An Efficient Single Server-Aided k-out-of-n Oblivious Transfer Protocol

Oblivious transfer (OT) is a cryptographic primitive used for choice information hiding for the receiver. As a basic tool for high-level multi-party cryptographic protocol construction, it plays an important role in numerous specific applications. In the k-out-of-n OT(OT\+k\-n), the receiver acquires k selections among the n choice in an oblivious manner. Generally, the construction of the OT\+k\-n involves lots of group exponential operations, which brings a heavy burden for embedded devices with limited computational capabilities. With the proliferation of cloud computing, it is feasible to implement complex cryptographic primitives with the support of powerful computing recourse and high-speed dedicated network provided by the cloud service provider (CSP).

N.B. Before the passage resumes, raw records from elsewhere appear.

Calculations on a neutral Ta vacancy in M'-yttrium tantalate in P2/c (simulation box of 24 atoms) with AM05 yield a net spin moment of the cell of 3.064 μB and a largest spin moment on one atom of 0.907 μB.
Calculations on the (0001) surface of β-germanium nitride (t_film = 6.2 Å) with PBEsol yield an electron affinity of 5.04 eV.
With PBEsol, we obtain for Zr₄C₃N in Pm3̄m a density of states within about 0.4 eV of the Fermi level of 0.201 states/eV per atom and an energy of mixing from ZrN and ZrC in the Fm-3m structure of -39.84 meV/atom.
Calculations on the neutral C interstitial in C11b FeAl₂ (27-atom supercell, elemental reference states) with SevenNet-l3i5+D3(BJ) (machine-learned potential) yield a formation energy of 1.93 eV.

MgZnO2 in P4/nmm, tetragonal, (100) facet, slab thickness = 4.5 Å by DFT-PBEsol -> surface formation energy 2.1 J m-2
FeF2 in Pbcn by BEEF-vdW (remark: not the ground state) -> largest single-site spin moment (m_max) 3.686 μ_B [experiment: FeF2 (P42/mnm): ordered moment = 4.05 μB (for Fe, at a low temperature)]
Cd3STe2 in P3m1, trigonal, (11-20) facet, slab thickness = 6.6 Å by r2SCAN+D3(BJ)-ATM -> E_vac − E_VBM 5.7 eV
Ta2NbVO10 in Amm2, orthorhombic, Ti substituting for Ta (site 1 of 2), on 1 of 4 sublattice sites by OFR2 -> net magnetic moment of the simulation cell (spin only) 1 μ_B, largest single-site spin moment (m_max) 0.109 μ_B
Cu2ZnCdGa2S6 in P1, triclinic by DFT (r2SCAN) -> formation enthalpy -0.8 eV atom⁻¹
zinc peroxide in Pa-3, cubic, In substituting for Zn, on 1 of 16 sublattice sites by mTASK -> net magnetic moment of the simulation cell (spin only) 1 μ_B, largest single-site spin moment (m_max) 0.472 μ_B
Zr6GaSb2 in P-62m, hexagonal by hybrid DFT (HSE06) -> theoretical VBM–CBM gap 0.0 eV
MoVS3Se in Pm, monoclinic, sheet, 1-layer slab by PET-OMat-S (machine-learned potential) (remark: doubtful: it includes the strain energy of another functional's geometry) -> formation enthalpy -0.8 eV atom⁻¹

DFT results

r2SCAN gives the (001) surface of LaCoO3 (Pnma) (5.4 Å film) an electron affinity of 4.42 eV. PBEsol predicts that a substitutional Pb impurity at the Al site (next to 1 Au and 3 Ge) in Al4AuCaGe2 (R-3m, rhombohedral) (1 out of 16) has a substitution energy E_sub of 1.24 eV. HSE06+D3(BJ) gives a sheet of Ca3Cu2O4Br2 (I4/mmm) (1 layer) a calculated E_gap of 0.00 eV. PET-OMAD-S (machine-learned potential) predicts that PdZn5 (P-62m, hexagonal) has an elastic tensor component C44 of 38.44 GPa, a νH of 0.335, a polycrystalline longitudinal elastic wave velocity vl of 4.297 km/s, a polycrystalline transverse sound velocity of 2.139 km/s and a θD from the mean sound velocity of 298.9 K. r2SCAN predicts that a substitutional Hg impurity at the Ga site (site 2 of 6) in a sheet of Ga6SeTe5 (1 out of 18) (remark: doubtful) has an ionisation energy of 5.22 eV. HSE06 predicts that a film, in (111) orientation, of FeGa6Y2 (approximately 15 Å thick, indexed in the ordered unit cell, with Zn on the outermost Ga sites) has a net spin moment of 0.32 μB/atom. PBEsol gives neutral Sr on the Tl site (site 2 of 2) in BaI6SrTl2 (R3, rhombohedral) (30-atom host supercell) a total magnetic moment per cell of 1 μB and a largest atomic spin magnetic moment of 0.268 μB. PBEsol predicts that AlTi (R-3m, rhombohedral) has an atomic volume of 16.5 Å3/atom. r2SCAN gives a (11-20)-oriented surface of C2GaGeMo4 (P-6m2, hexagonal) (6.2-Å-thick slab) a ⟨dNN⟩ of 2.188 angstrom, a slab thickness between the outermost nuclei of 5.000 angstrom and a minimum distance between any two atoms of 1.996 angstrom. r²SCAN+D3(BJ) gives neutral Mo on the vanadium site in MoTa2V3 (R-3m, rhombohedral) (24-atom supercell, elemental reference states) an E_form of 0.11 eV. r2SCAN gives hexagonal BRh an E_f of -0.43 eV per atom. r2SCAN gives C2F4Lu3Sc (Cm, monoclinic) an E_f of -2.70 eV per atom. BEEF-vdW gives FeNi2Pt (P4/mmm, tetragonal) a density of states within about 0.4 eV of the Fermi energy of 0.920 states/eV per atom, a spin polarization around the Fermi energy of -60.15 % and a largest atomic spin magnetic moment of 3.030 μB. PBEsol gives KLaSSe (R3m, rhombohedral) a θD from the mean sound velocity of 249.2 K. revTPSS predicts that Pb2CdS3 (Imm2) has a calculated widest DOS gap near the Fermi level EF of 0.781 eV and a calculated occupied-unoccupied gap of 0.781 eV. BLYP gives a film, in (110) orientation, of OsSbTa (approximately 13 Å thick, indexed in the ordered unit cell, with P on the outermost Sb sites) a calculated E_gap of 0.00 eV.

Compound, Symmetry, System, Functional, Average volume per atom [Å3/atom], measured
LuCoSn, Pnma, -, r²SCAN, 19.8, -
B2 ScRh, -, -, r²SCAN, 16.5, volume = 16.45 Å³/atom (diffraction)
ordered W0.25Mo0.75Se2, P63/mmc, -, r²SCAN+rVV10, 20.7, -
HfMoRu2P2, P21/m, -, GGA-PBEsol, 14.0, -
AcIrGaSn2, P4/nmm, -, r²SCAN, 24.2, -
CuHg4Te5, Imm2, no spin, GGA-PBE, 34.0, -
AcPd, Cmcm, -, r²SCAN+rVV10, 27.8, -
NiBe4Al, P63mc, -, r²SCAN, 9.0, -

Calculated properties

formula; symmetry; system; theory; remark; result; experiment
NiAs-type PdSb; -; -; LDA; -; computed band gap 0.0 eV; band gap = 0 eV (B8_1, a metal, no gap)
Rh; Fm-3m; -; PBEsol; -; "lattice constant a 3.780 Å; density 12.65 g/cm³; mean distance to the nearest neighbour 2.673 Å; mean distance from Rh to its 12 nearest neighbours 2.673 Å"; a = 3.803 Å (fcc, 293 K), density = 12.44 g/cm³ (fcc, 293 K)
BAlN2; R-3m, #166; -; PBEsol; without LO-TO splitting; top optical phonon 854 cm⁻¹; -
BeZnSeTe; R3m; +3% uniaxial strain along [0001]; PBEsol; -; volume 23 Å³ per atom; -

First-principles data

Sulfur-site phosphorus (next to 3 Cu and 1 Ge) in copper germanium sulfide in #44 (1/15 substitution) was studied in r2SCAN, where its ΔE_sub equals 1.05 eV.
A neutral germanium vacancy (site 1 of 2) in ordered Hf0.5Ti0.5GeO4 in #44 (relative to the pure elements, supercell of 24 atoms) was studied in AM05 (remark: doubtful: it includes the strain energy of another functional's geometry), where its formation energy equals 10.30 eV.
A (110) film of NbAu2Ag (about 8 Å thick, with Zn for the outermost Ag) was studied in WC, where its work function Φ equals 4.58 eV.
Within PBEsol, ordered Al1.5Ga0.5Se3 in #8 is found to have a reciprocal of the direction-averaged inverse hole effective mass of 0.464 mₑ and a Ga2Se3–Al2Se3 mixing energy (I41md endmembers as reference) of 1.190 meV atom⁻¹.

| Formula | Space group | System | Method | Result |
|---|---|---|---|---|
| PoSZr | Pnma | uniaxial strain ε = +3% along [100] | r2SCAN+D3(BJ) | volume per atom 28.9 Å3/atom |
| MgMn5Te6 | P3m1 | - | MVS | largest local magnetic moment (spin contribution) 4.508 μ_B |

1. BiCd2Ag3O6 (C2/m), -3% equibiaxial strain in (010): MACE-MPA-0 (machine-learned potential) volume per atom 16.2 Å^3/atom
2. SnAlNaTeSe3 (P1), at 6 GPa: PBEsol volume per atom 23.8 Å^3/atom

Simulation summary

When an O atom (neighbours Ga at 1.84 Å (which has 4 O), Ga at 1.84 Å (3 O), Zn at 1.96 Å (4 O); 2.39 Å from the defect) at an O vacancy holding one H (charge -1; as H on metal; the missing O was bonded to 3 Ga; nearest metals Ga at 1.8 Å, Ga at 2.4 Å, Ga at 2.5 Å, Ga at 2.6 Å and Zn at 3.0 Å) in amorphous Ga-Zn oxide (Ga:Zn = 2:1) is calculated with DFT (r2SCAN) (remark: not checked against measurements; a learned potential made the glass; metals trap two of the electrons, and in HSE06 such forms are almost never as stable as charge +1; without the cell's charged background, about 0.2 eV higher per unit of positive charge; with the core hole its sign may differ), the initial-state O 1s binding-energy shift (relative to its element's mean in the defect-free film) is -0.46 eV and the initial-state O 1s binding-energy shift (relative to the same atom without the defect) is -0.41 eV.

First-principles data

[r2SCAN shifted to the HSE06 gap] TlZnP3O9 (Pbcm): refractive index n along [100] at λ = 589 nm = 1.70, b-axis refractive index at 589 nm = 1.69, real part of the refractive index for E ∥ c at 589 nm = 1.69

DFT results

Calculations on Ru2PtAl3(101) in P4/mmm (5.7 Å film) with r²SCAN+SOC (remark: doubtful: it includes the strain energy of another functional's geometry) yield a surface energy γ of 2.58 J/m^2.

With LDA (VWN), we obtain for Zr2ZnIn(100) in I4/mmm (10.8 Å film) (remark: doubtful: it includes the strain energy of another functional's geometry) a surface energy γ of 1.70 J/m^2.

With r²SCAN+D3(BJ)-ATM, we obtain for CaScCu2Ga2(11-20) in P-3m1 (6.4 Å film) a surface energy γ of 1.68 J/m^2.

With r2SCAN, we obtain for BaNiGe(001) in Cmce (3.9 Å film) a surface energy γ of 0.96 J/m^2.

With HSE06, we obtain for La5NiTe2(010) in Pbam (18.8 Å film) (remark: doubtful: it includes the strain energy of another functional's geometry) a surface energy γ of 0.68 J/m^2.

With PET-OMat-S (machine-learned potential), we obtain for V2Al3(001) in P4132 (8.3 Å film) a surface energy γ of 1.74 J/m^2.

With r2SCAN, we obtain for RbAlSbH(11-20) in R3m (8.7 Å film) a surface energy γ of 0.39 J/m^2.

Calculations on the (101) surface of MgSc4Ag5 in P4/mmm (9.8 Å film) with LDA (remark: doubtful: it includes the strain energy of another functional's geometry) yield a surface energy γ of 1.58 J/m^2.

Calculations on ScAgGa(11-20) in P63/mmc (6.7 Å film) with PBEsol yield a surface energy γ of 1.54 J/m^2.

Calculations on the (11-20) surface of AlB2-type HfB2 in P6/mmm (7.8 Å film) with MACE-MPA-0 (machine-learned potential) yield a surface energy γ of 3.01 J/m^2.

With r2SCAN, we obtain for the (110) surface of MgSnSb2 in I-42d (4.6 Å film) a surface energy γ of 0.44 J/m^2.

Calculations on Hf2Nb2CN2(010) in Imm2 (11.2 Å film) with r2SCAN yield a surface energy γ of 1.71 J/m^2.

Calculations on the (001) surface of GdRu2B2 in Fddd (7.3 Å film) with r2SCAN (remark: doubtful: it includes the strain energy of another functional's geometry) yield a surface energy γ of 2.25 J/m^2.

With r²SCAN+SOC, we obtain for the (100) surface of LuPb2 in I4/mmm (11.5 Å film) a surface energy γ of 0.69 J/m^2.

Calculations on Y2OS2(001) in P21/c (6.7 Å film) with GAM (remark: doubtful: it includes the strain energy of another functional's geometry) yield a surface energy γ of 0.64 J/m^2.

With EAM (force field), we obtain for TiW(010) in Cmme (4.5 Å film) a surface energy γ of 1.90 J/m^2.

Calculations on La3Fe2B2N3(100) in I4/mmm (5.5 Å film) with PET-OMat-S (machine-learned potential) yield a surface energy γ of 1.49 J/m^2.

Calculations on the (001) surface of CaBi2O4 in C2/m (12.2 Å film) with r²SCAN+rVV10 yield a surface energy γ of 0.39 J/m^2.

With rev-vdW-DF2, we obtain for L12-ordered AgCu3(111) (4.3 Å film) (remark: doubtful: it includes the strain energy of another functional's geometry) a surface energy γ of 1.31 J/m^2.

With PBEsol, we obtain for CsCoF3(11-20) in P63/mmc (12.5 Å film) a surface energy γ of 0.24 J/m^2.

With PBEsol, we obtain for VPd(001) in P4/nmm (17.8 Å film) a surface energy γ of 1.92 J/m^2.

Calculations on Ba2Pd6GaAl(11-20) in R-3 (10.0 Å film) with PET-OMat-S (machine-learned potential) yield a surface energy γ of 0.87 J/m^2.

Calculations on the (110) surface of Ir4RhAl5 in P4/mmm (6.3 Å film) with LDA (remark: doubtful: it includes the strain energy of another functional's geometry) yield a surface energy γ of 2.53 J/m^2.

With HSE06, we obtain for the (100) surface of RuCo2Ni3Al6 in P2/m (12.1 Å film) (remark: doubtful: it includes the strain energy of another functional's geometry) a surface energy γ of 1.95 J/m^2.

Calculations on MnPt7Si2(100) in I4/mmm (7.9 Å film) with r²SCAN+rVV10 (remark: not the ground state; doubtful: it includes the strain energy of another functional's geometry) yield a surface energy γ of 2.26 J/m^2.

Calculations on B2PAs(110) in I-42d (11.5 Å film) with HSE06 yield a surface energy γ of 1.90 J/m^2.

With PET-OMat-S (machine-learned potential), we obtain for HfVAu4(110) in P4/mmm (7.4 Å film) a surface energy γ of 1.16 J/m^2.

With PBEsol, we obtain for Ga(110) in Cmcm (13.1 Å film) a surface energy γ of 0.55 J/m^2. In the lab, Ga (Cmce) shows a mean surface energy of 0.767 J/m² (283 to 293 K).

With HSE06, we obtain for Sc4RhAu2Ag(11-20) in R-3m (4.7 Å film) (remark: doubtful: it includes the strain energy of another functional's geometry) a surface energy γ of 1.16 J/m^2.

Calculations on Sc4RhPt2Zn(10-10) in R-3m (5.3 Å film) with r2SCAN yield a surface energy γ of 1.54 J/m^2.

With optB88-vdW, we obtain for Zr5TiZn4(110) in P4/mmm (4.6 Å film) (remark: doubtful: it includes the strain energy of another functional's geometry) a surface energy γ of 1.73 J/m^2.

Calculations on CaLa2As2(100) in P4/mbm (12.0 Å film) with r2SCAN yield a surface energy γ of 1.30 J/m^2.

DFT results

Calculations on an In atom (bonded to 5 O; 3.98 Å from the defect) at an O vacancy holding one H (charge -1; as H on metal; the missing O was bonded to 2 Ga and 1 Zn; nearest metals Zn at 1.5 Å, Ga at 1.7 Å, Ga at 2.1 Å, In at 3.3 Å and In at 3.8 Å) in low-density amorphous structure of InGaZnO4 at 5.24 grams per cubic centimetre with LAK on r2SCAN geometries (remark: such values missed their lab check, which had only other elements; a learned potential made the glass; metals trap two of the electrons, and in HSE06 such forms are almost never as stable as charge +1) yield a ¹¹⁵In NMR quadrupolar coupling parameter C_Q of -248 MHz.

In this paper, we propose a service-assisted k-out-of-n OT protocol in single server architecture, which outsources the vast majority of exponentiation operations to the cloud. This scheme is constructed with secret sharing and other fundamental public-key primitives, and it achieves provable security on none-collusion semi-honest model under the decisional Diffie-Hellamn (DDH) hard problem; meanwhile it ensures data privacy against the cloud server. Besides, a detailed description of scheme construction and security proof is presented in the context. As a basic cryptographic primitive in cloud environment, the single server-added oblivious transfer protocol will play an important role in designs of general cloud-assisted multi-party computation protocol as well as developments of secure and efficient cloud service software.